REVIEW SUMMARY: Another batch of short stories from the Black Library, ranging from mediocre to fantastic.

MY RATING: 

BRIEF SYNOPSIS: A collection of short stories focused on the dastardly deeds of the Chaos Space Marines, with contributions from promising new talent.

MY REVIEW
PROS:
Sarah Cawkwell and Andy Smillie’s short stories are the best to be found in this anthology.
CONS:
“Throne of Lies” by Aaron Dembski-Bowden is largely pointless and “The Long War” by Andy Hoare lacks purpose.
BOTTOM LINE:
Treacheries of the Space Marines is a mixed bag but worth paperback price for sure.

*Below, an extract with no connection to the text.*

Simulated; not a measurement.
{"material": "amorphous SiO₂/largely crystalline HfO₂ with an oxide layer of 75% Gd and 25% Dy", "family": "dipole layers between amorphous silica and largely crystalline hafnia", "design": {"dopant": "Dy", "codopant": "Gd", "share": 75}, "added_cations_1e14_per_cm2": {"Dy": 1.81, "Gd": 5.44}, "method": "Learned potentials made this structure. NEP89 quenched the two films, and PET-MAD relaxed them, and then, with every mass set to 25 u, melted the middle of the stack at 5000 K, held it at 3200 K for 4.5 ps, cooled it to 1400 K in 9 ps and then to 100 K, and relaxed it. r²SCAN in VASP at 420 eV (PAW, Γ point, dipole correction) then relaxed it for up to 12 steps, towards 0.12 eV/Å. Atoms tagged 0 stayed where the potentials put them, and those tagged 2 moved as one body. A threshold shift is the vacuum step of a blank, which is the same stack with a layer of HfO₂, less this stack's. The learned potential is poor for open 4f shells, so it melted Y in place of Dy, and only the DFT relaxation tells the two apart. There Dy is trivalent, with its 4f electrons held in the core, so their levels are left out of the gap. The learned potential is poor for open 4f shells, so it melted Y in place of Gd, and only the DFT relaxation tells the two apart. There Gd is trivalent, with its 4f electrons held in the core, so their levels are left out of the gap. Our DFT code has no PAW file of Eu, Gd or Yb with 4f in the core, so VASP calculated these cells. The undoped ones are our DFT code's.", "check_against_measurements": "This method missed its check: for six elements, differences between mean shifts were 0.32 V off, where 0.25 was allowed and predicting no change gives 0.44. That supports a large change's direction, and not its size. The other quantities are unchecked. Measured with Dy alone, in other stacks: about −0.25 V from a 1 nm cap, of which an unknown share reached the interface (Van Elshocht et al., Journal of Vacuum Science and Technology B 27, 209, 2009). Measured with Gd alone, in other stacks: about −0.35 V from a cap of unknown dose, though +0.11 V without the gate's silicon overlayer (Caraveo-Frescas et al., Applied Physics Letters, 2012).", "limits": "There is no silicon channel, gate metal or fixed charge, and the layer was put at the interface by hand. The potentials have no explicit long-range electrostatics. PET-MAD's energies favour large dipoles more than r²SCAN's do, so it probably exaggerates differences between layers. The slab's free faces can set its gap. The melt's height is fixed by an assumed volume for each oxide, which the added thickness mostly repeats.", "note": "This is one small glass. Its step scatters from glass to glass by 0.6 to 1.2 V, depending on the layer, so only the mean of many is a prediction. A state's shares are of its weight inside VASP's PAW spheres, and another division would give other shares.", "caution": "Some of these results are doubtful; see the notes after them.", "zero_of_the_shifts": "The blank only adds HfO₂ to HfO₂, which should shift nothing, yet its vacuum step lies 0.26 ± 0.05 V from that of the stack with no layer, for an unknown cause. So the zero of these shifts is unsure by about that much, and those from the blank were mostly more negative than the measured ones.", "threshold_shift_of_all_cells_V": {"mean": -0.475, "standard_error": 0.069, "cells": 128, "mean_from_the_stack_with_no_layer": -0.21}, "r2SCAN": {"vacuum_step_hafnia_less_silica_eV": -2.189, "slab_gap_eV": 2.878, "highest_filled_state_shares": {"Si": 0.0, "O": 0.94, "Hf": 0.0, "Gd": 0.03, "Dy": 0.04}, "lowest_empty_state_shares": {"Si": 0.0, "O": 0.16, "Hf": 0.74, "Gd": 0.09, "Dy": 0.0}, "threshold_shift_V": 0.496, "largest_force_left_eV_per_angstrom": 0.19, "dopants": {"Dy": {"effective_coordination_number": 5.01, "oxygen_bond_angstrom": 2.236, "share_of_its_oxygens_on_Si": 0.55, "share_of_its_oxygens_on_Hf": 0.45}, "Gd": {"effective_coordination_number": 5.39, "oxygen_bond_angstrom": 2.282, "share_of_its_oxygens_on_Si": 0.55, "share_of_its_oxygens_on_Hf": 0.66}}, "Si_O_Si_bridges": 40, "oxygens_on_one_Si": 16, "O_O_bonds": 0}, "structure_from_the_learned_potentials": {"cell_angstrom": [10.5, 10.5, 29.0], "elements": "Si O O O O O Si O O O O O Si Si O Si O O O Si O O O Si O Si Si Si O O Si Si O Si Si Si O O O Si Si O Si O O Si O O O O O Si O Si O O O O Si O Si O Si O O O O O O O O O O O O O O O Hf Hf O O O O O Hf Hf Hf Hf O O O O O O O Hf O Hf Hf O Hf O Hf Hf O O O O O Hf O O O O O O Hf O O O Hf O O Hf Hf O Hf O O Hf O Hf Hf O Hf O O O O O O Hf Hf O Gd Gd O Dy O Dy O Gd Gd O O O O O O O Gd Gd O", "tags": "11011111001111111000010010000111011000100000100000101010101000101110011111122212122121211121221121222221222111211212211212111112221221221112221111111111111111111111", "positions_angstrom": [[0.012, 10.261, 13.535], [2.115, 4.881, 15.332], [5.498, 1.942, 7.626], [5.304, 7.588, 11.915], [7.665, 0.889, 13.721], [3.54, 7.354, 10.047], [2.349, 6.564, 9.282], [10.325, 3.776, 15.84], [8.62, 5.064, 6.526], [3.021, 6.167, 7.832], [0.029, 0.894, 12.389], [7.142, 5.304, 11.365], [4.887, 8.161, 10.458], [7.13, 1.939, 12.629], [3.7, 4.322, 13.331], [8.95, 3.875, 16.702], [8.12, 7.738, 11.126], [2.45, 4.68, 5.623], [6.457, 4.384, 7.855], [3.416, 8.642, 6.087], [3.221, 0.674, 7.266], [8.27, 5.938, 9.035], [1.993, 8.897, 6.883], [6.089, 3.212, 6.804], [7.926, 5.09, 16.403], [8.752, 9.887, 7.148], [2.376, 6.126, 6.318], [6.188, 8.374, 7.638], [5.011, 3.895, 5.8], [4.014, 1.531, 9.754], [0.687, 5.035, 11.421], [4.627, 0.81, 11.088], [9.232, 0.253, 5.849], [8.281, 6.214, 10.66], [1.409, 3.594, 16.13], [0.744, 7.982, 7.41], [3.233, 3.182, 7.619], [9.786, 8.64, 7.321], [1.099, 7.558, 8.944], [7.53, 5.58, 7.642], [8.826, 3.444, 6.427], [0.48, 1.343, 7.466], [0.002, 1.269, 5.907], [3.533, 9.895, 5.057], [1.783, 5.357, 10.222], [3.462, 3.5, 6.019], [7.404, 2.807, 5.956], [4.726, 8.61, 7.02], [8.807, 0.345, 8.468], [3.287, 2.171, 5.113], [3.274, 6.856, 14.058], [3.953, 1.818, 8.168], [8.464, 2.512, 11.845], [2.821, 0.724, 5.66], [0.506, 3.455, 11.78], [9.991, 2.781, 5.5], [6.154, 3.094, 13.283], [9.069, 2.975, 7.969], [2.594, 5.41, 13.764], [6.768, 6.92, 7.22], [9.789, 1.638, 8.526], [0.836, 6.633, 6.48], [10.023, 2.182, 11.55], [7.237, 9.408, 6.974], [6.172, 1.189, 11.446], [10.303, 1.814, 10.007], [1.34, 5.624, 12.797], [3.229, 7.18, 5.406], [1.272, 0.677, 5.146], [9.788, 5.7, 11.11], [8.055, 2.551, 16.427], [5.951, 8.369, 9.257], [4.121, 5.435, 20.262], [8.89, 5.292, 20.338], [0.822, 8.944, 19.66], [10.14, 5.425, 23.894], [2.083, 5.431, 23.933], [7.651, 3.683, 22.125], [2.553, 1.823, 18.378], [0.935, 0.175, 23.514], [10.447, 0.563, 15.025], [10.177, 3.675, 21.937], [2.084, 8.924, 23.933], [6.285, 2.105, 20.004], [4.884, 5.437, 23.875], [7.66, 8.966, 18.496], [3.515, 8.93, 22.399], [10.193, 0.261, 19.635], [1.712, 10.36, 15.762], [3.734, 9.02, 20.25], [4.886, 1.936, 23.877], [1.0, 6.011, 19.418], [10.177, 7.177, 21.937], [4.926, 7.182, 21.916], [9.038, 0.014, 18.045], [3.482, 7.281, 18.43], [8.768, 5.433, 22.421], [6.244, 9.044, 20.05], [8.767, 1.933, 22.421], [0.935, 7.178, 23.516], [7.653, 7.185, 22.126], [6.176, 0.185, 23.509], [4.884, 8.934, 23.873], [2.45, 9.0, 18.56], [0.936, 3.676, 23.516], [2.397, 0.177, 22.115], [4.925, 3.68, 21.92], [3.671, 1.885, 20.199], [6.973, 6.824, 14.196], [1.598, 3.62, 17.746], [6.177, 3.684, 23.508], [8.972, 1.908, 20.31], [6.361, 7.214, 18.298], [7.324, 5.434, 23.938], [6.272, 0.004, 17.938], [2.399, 3.68, 22.118], [10.14, 8.933, 23.893], [6.72, 6.852, 16.19], [3.756, 0.1, 18.174], [2.086, 1.926, 23.933], [5.646, 9.573, 14.02], [6.177, 7.184, 23.505], [4.928, 8.063, 16.171], [1.091, 1.842, 19.749], [4.976, 7.328, 19.76], [7.898, 3.524, 19.792], [1.501, 9.612, 13.747], [3.516, 1.929, 22.401], [7.327, 1.936, 23.943], [7.649, 0.186, 22.127], [4.818, 3.606, 19.765], [7.324, 8.936, 23.939], [3.515, 5.432, 22.401], [5.249, 0.268, 19.715], [2.396, 7.18, 22.114], [8.767, 8.935, 22.42], [1.283, 0.296, 17.744], [4.172, 3.078, 17.948], [5.233, 5.412, 15.973], [4.924, 0.183, 21.92], [10.144, 1.926, 23.89], [10.175, 0.173, 21.934], [10.041, 7.221, 19.747], [5.383, 10.019, 16.012], [7.365, 8.986, 16.228], [8.416, 0.486, 15.783], [3.732, 9.064, 13.238], [9.299, 3.755, 18.303], [3.372, 6.648, 16.354], [9.34, 9.213, 13.628], [5.839, 5.402, 12.95], [4.403, 9.68, 10.901], [0.488, 4.023, 19.775], [4.1, 2.186, 14.127], [5.494, 1.595, 15.704], [2.019, 8.544, 16.589], [2.188, 2.21, 15.7], [3.717, 0.992, 12.407], [9.015, 7.49, 18.122], [8.89, 9.064, 20.275], [6.415, 4.334, 18.759], [6.014, 3.492, 16.675], [7.406, 8.612, 12.948], [3.547, 10.462, 15.095]]}, "structure_after_r2SCAN": {"cell_angstrom": [10.5, 10.5, 29.0], "elements": "Si O O O O O Si O O O O O Si Si O Si O O O Si O O O Si O Si Si Si O O Si Si O Si Si Si O O O Si Si O Si O O Si O O O O O Si O Si O O O O Si O Si O Si O O O O O O O O O O O O O O O Hf Hf O O O O O Hf Hf Hf Hf O O O O O O O Hf O Hf Hf O Hf O Hf Hf O O O O O Hf O O O O O O Hf O O O Hf O O Hf Hf O Hf O O Hf O Hf Hf O Hf O O O O O O Hf Hf O Gd Gd O Dy O Dy O Gd Gd O O O O O O O Gd Gd O", "tags": "11011111001111111000010010000111011000100000100000101010101000101110011111122212122121211121221121222221222111211212211212111112221221221112221111111111111111111111", "positions_angstrom": [[0.198, 10.412, 13.46], [2.381, 5.157, 15.259], [5.498, 1.942, 7.626], [5.347, 7.672, 11.882], [7.878, 1.063, 13.585], [3.556, 7.514, 9.996], [2.399, 6.646, 9.267], [10.545, 4.162, 15.634], [8.62, 5.064, 6.526], [3.021, 6.167, 7.832], [0.196, 1.133, 12.414], [7.294, 5.406, 11.35], [4.922, 8.253, 10.436], [7.275, 2.123, 12.522], [3.897, 4.633, 13.208], [9.195, 4.352, 16.517], [8.168, 7.87, 10.975], [2.45, 4.68, 5.623], [6.457, 4.384, 7.855], [3.416, 8.642, 6.087], [3.221, 0.674, 7.266], [8.326, 5.955, 8.997], [1.993, 8.897, 6.883], [6.089, 3.212, 6.804], [8.19, 5.566, 16.193], [8.752, 9.887, 7.148], [2.376, 6.126, 6.318], [6.188, 8.374, 7.638], [5.011, 3.895, 5.8], [4.051, 1.586, 9.75], [0.787, 5.194, 11.404], [4.742, 0.925, 11.058], [9.232, 0.253, 5.849], [8.388, 6.328, 10.595], [1.606, 3.872, 15.946], [0.744, 7.982, 7.41], [3.233, 3.182, 7.619], [9.786, 8.64, 7.321], [1.108, 7.585, 8.946], [7.53, 5.58, 7.642], [8.826, 3.444, 6.427], [0.48, 1.343, 7.466], [0.002, 1.269, 5.907], [3.533, 9.895, 5.057], [1.909, 5.445, 10.234], [3.462, 3.5, 6.019], [7.404, 2.807, 5.956], [4.726, 8.61, 7.02], [8.807, 0.345, 8.468], [3.287, 2.171, 5.113], [3.364, 7.146, 14.005], [3.953, 1.818, 8.168], [8.584, 2.682, 11.714], [2.821, 0.724, 5.66], [0.598, 3.615, 11.709], [9.991, 2.781, 5.5], [6.329, 3.286, 13.194], [9.069, 2.975, 7.969], [2.763, 5.677, 13.682], [6.768, 6.92, 7.22], [9.789, 1.638, 8.526], [0.836, 6.633, 6.48], [10.148, 2.33, 11.487], [7.237, 9.408, 6.974], [6.293, 1.318, 11.392], [10.383, 1.837, 9.977], [1.444, 5.781, 12.784], [3.229, 7.18, 5.406], [1.272, 0.677, 5.146], [9.91, 5.888, 11.064], [8.283, 3.024, 16.317], [5.988, 8.42, 9.247], [4.547, 5.881, 20.126], [9.35, 5.743, 20.178], [1.248, 9.364, 19.541], [10.644, 5.882, 23.72], [2.587, 5.888, 23.76], [8.155, 4.14, 21.952], [2.942, 2.198, 18.3], [1.439, 0.632, 23.34], [10.535, 0.621, 14.991], [10.681, 4.131, 21.763], [2.588, 9.381, 23.76], [6.708, 2.541, 19.781], [5.388, 5.894, 23.702], [8.065, 9.343, 18.337], [4.019, 9.386, 22.225], [10.612, 0.666, 19.471], [1.892, 10.676, 15.686], [4.19, 9.465, 20.101], [5.39, 2.393, 23.703], [1.415, 6.441, 19.126], [10.681, 7.634, 21.764], [5.43, 7.638, 21.743], [9.412, 0.419, 17.918], [3.901, 7.713, 18.31], [9.272, 5.889, 22.248], [6.684, 9.471, 19.885], [9.271, 2.39, 22.247], [1.439, 7.634, 23.342], [8.157, 7.641, 21.952], [6.68, 0.642, 23.335], [5.388, 9.391, 23.699], [2.868, 9.414, 18.448], [1.44, 4.133, 23.342], [2.901, 0.634, 21.942], [5.429, 4.137, 21.747], [4.133, 2.307, 20.058], [7.18, 7.214, 14.028], [1.846, 3.836, 17.55], [6.681, 4.14, 23.335], [9.435, 2.403, 20.128], [6.737, 7.634, 18.127], [7.828, 5.891, 23.764], [6.684, 0.42, 17.766], [2.903, 4.137, 21.945], [10.644, 9.39, 23.719], [6.938, 7.279, 15.98], [4.165, 0.514, 18.048], [2.59, 2.383, 23.76], [5.824, 9.915, 13.946], [6.681, 7.641, 23.332], [5.128, 8.406, 16.005], [1.533, 2.222, 19.676], [5.402, 7.762, 19.596], [8.286, 3.971, 19.625], [1.728, 9.888, 13.722], [4.02, 2.386, 22.228], [7.831, 2.393, 23.77], [8.153, 0.643, 21.953], [5.212, 4.052, 19.614], [7.828, 9.393, 23.766], [4.019, 5.889, 22.227], [5.696, 0.69, 19.544], [2.9, 7.636, 21.94], [9.271, 9.392, 22.246], [1.66, 0.687, 17.684], [4.439, 3.572, 17.836], [5.463, 5.814, 15.767], [5.428, 0.64, 21.746], [10.648, 2.383, 23.716], [10.679, 0.63, 21.761], [10.492, 7.652, 19.58], [5.594, 10.363, 15.906], [7.611, 9.322, 16.099], [8.521, 0.93, 15.754], [3.897, 9.278, 13.232], [9.6, 4.25, 18.103], [3.571, 6.976, 16.285], [9.65, 9.258, 13.315], [6.021, 5.687, 12.916], [4.548, 9.796, 10.904], [0.856, 4.432, 19.563], [4.269, 2.449, 14.006], [5.755, 1.914, 15.609], [2.31, 8.904, 16.542], [2.277, 2.482, 15.419], [3.839, 1.153, 12.366], [9.444, 7.927, 17.992], [9.329, 9.497, 20.125], [6.776, 4.779, 18.62], [6.238, 3.91, 16.488], [7.611, 8.999, 12.74], [3.746, 10.808, 15.089]]}, "notes_on_the_results": {"known_limit": "Where our DFT code holds a lanthanide's 4f shell in the core, it uses pslibrary's PAW files with an added f projector. That projector was set by agreement with VASP, so a repeat in VASP isn't wholly independent. "}, "run_times": ["melt and quench of 2 cells with the learned potential PET-MAD, 64 runs (164 atoms): 1,963 to 4,196 s each on 4 vCPUs (AMD EPYC, Intel Xeon).", "r²SCAN relaxation in VASP, 128 runs (164 atoms): 984 to 3,728 s each on 16 vCPUs (AMD EPYC, Intel Xeon).", "HSE06 single point in VASP, 4 runs (164 atoms): 1,331 to 1,927 s each on 16 vCPUs (AMD EPYC, Intel Xeon)."]}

The Black Library has a surplus of talent at the moment. There is of course the old guard, names like Abnett, McNeill, Counter, Swallow, and King that have put Warhammer 40,000 fiction on the map. Then there is a new crop of skillful authors that are just now testing the waters. I have high hopes for these writers, names like Dembski-Bowden, Cawkwell, Smillie, French, Zou, and Sanders. The Black Library needs such new perspective if it is to remain fresh and appealing. I’m happy to say that there is little risk of the Black Library stagnating and Treacheries of the Space Marines is proof.